O Captain! my Captain! our fearful trip is done,
The ship has weather’d every rack, the prize we sought is won,
The port is near, the bells I hear, the people all exulting,
While follow eyes the steady keel, the vessel grim and daring;
But O heart! heart! heart!
O the bleeding drops of red,
Where on the deck my Captain lies,
Fallen cold and dead.
O Captain! my Captain! rise up and hear the bells;
Rise up—for you the flag is flung—for you the bugle trills,
For you bouquets and ribbon’d wreaths—for you the shores a-crowding,
For you they call, the swaying mass, their eager faces turning;
Here Captain! dear father!
This arm beneath your head!
It is some dream that on the deck,
You’ve fallen cold and dead.
My Captain does not answer, his lips are pale and still,
My father does not feel my arm, he has no pulse nor will,
The ship is anchor’d safe and sound, its voyage closed and done,
From fearful trip the victor ship comes in with object won;
Exult O shores, and ring O bells!
But I with mournful tread,
Walk the deck my Captain lies,
Fallen cold and dead.
This is Romantic ?
Unfortunately the term Romance has been grossly tarnished in our culture today. Such a word is now associated with sappy love songs and cheep chocolates. That is not the Romantic material I am talking about. I'm talking about the unstoppable flow of nature and the futility of fighting against it. I'm talking about ever present death and the inescapable fact that it comes to all. Yes that is the stuff of Romanticism and there are no valentines or flowers involved. So it is small wonders that few people know the meaning of Romanticism or would think of this poem as being full to the brim with it. Perhaps with writers such as Poe and Shakespeare the readers of today can see the clear link between tragedy and romance but this poem is by Walt Whitman not Edgar Allan Poe.

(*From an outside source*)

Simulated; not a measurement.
{"formula": "RbI3", "space_group": "Pnma", "property": "band gap under pressure", "method": {"name": "r²SCAN+rVV10, from cells of slightly less and more volume with the shape and atoms relaxed, at 0 K", "program": "dft", "known_error": "In our tests of r²SCAN on nine mostly stiff crystals without moments, the gap's dE/d ln V was on average 1.0 eV from the measured one and its dE/dP 7 meV per GPa, though a soft crystal's error per GPa can be many times that."}, "notes": ["The slopes leave out spin–orbit coupling, which can change them.", "The remaining notes are on the crystal's structure and ground state.", "The gap of a halide in r²SCAN+rVV10 is typically 25 to 35% too narrow, by our tests.", "With spin–orbit coupling a gap in r²SCAN+rVV10 is usually too narrow, so it needn't be nearer the real one than the gap without."], "caution": "Some of these results are doubtful; see the notes after them.", "values": {"gap_slope_with_pressure_meV_per_GPa": -86.4, "gap_slope_with_log_volume_eV": 1.0, "least_direct_gap_slope_with_log_volume_eV": 0.93, "hydrostatic_bulk_modulus_GPa": 11.6}, "structure": {"cell": {"a": 10.742, "b": 6.556, "c": 9.73}, "sites": [["Rb", "4c", 0.1695, 0.25, 0.0272], ["I", "4c", 0.1253, 0.25, 0.5443], ["I", "4c", 0.3428, 0.25, 0.3468], ["I", "4c", 0.4228, 0.25, 0.7625]], "relaxed_in": "r²SCAN+rVV10", "starting_structure": "a calculated one from the Materials Project"}, "ground_state": {"method": "r²SCAN+rVV10", "program": "dft", "energy_above_hull_meV_per_atom": 0, "band_gap_eV": 1.97, "band_gap_with_spin_orbit_eV": 1.82, "magnetic_order": "none"}, "notes_on_the_results": {"notes": ["With 2% less and more volume (steps of 0.02 in ln V), and the shape and atoms relaxed, the pressure changes by +0.25 and −0.22 GPa, which is a bulk modulus of 11.6 GPa. Each 1% of volume changes a by 0.26%, b by 0.38% and c by 0.36%.", "The r²SCAN+rVV10 gap changes by −20 meV when squeezed and by +21 meV when stretched, so dE/d ln V is 1.00 eV and dE/dP is −86.4 meV per GPa.", "The least direct gap changes by −19 meV when squeezed and by +18 meV when stretched, so its dE/d ln V is 0.93 eV and its dE/dP is −79.9 meV per GPa.", "A slope of under 1 eV in the volume is within the method's error, so even its sign is unsure."]}, "run_times": {"this_property": ["r²SCAN+rVV10 relaxation in a fixed cell, 6 runs (16 atoms, 60 k-points): from 13 s (1 step) to 34 s (4 steps) on 16 vCPUs (AMD EPYC), summing to 2.5 min.", "r²SCAN+rVV10 single point with band energies, 3 runs (16 atoms, 16 k-points, bands at 69 k-points): 14 to 23 s each on 16 vCPUs (AMD EPYC), summing to 60 s.", "Together these used 56 vCPU-minutes."]}}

'Meaningless everything is meaningless - Generations come and generation go but the earth endures forever' (Taken from Ecclesiastes chapter 1) You can just see the ship coming into the home port triumphant after a fierce battle only to find that victory was at a high cost, the life of their Captain. But then what is one life? The world kept right on spinning even as his blood stained the deck, a great man fallen. Moving right along....what are you surprised? Death is always among us. Tragedy comes even at the highest pinnacles of accomplishment. The wind still filled the sails and the tide pulled them into port, indifferent to the death of the Captain. Like Time, Nature stops and weeps for no man.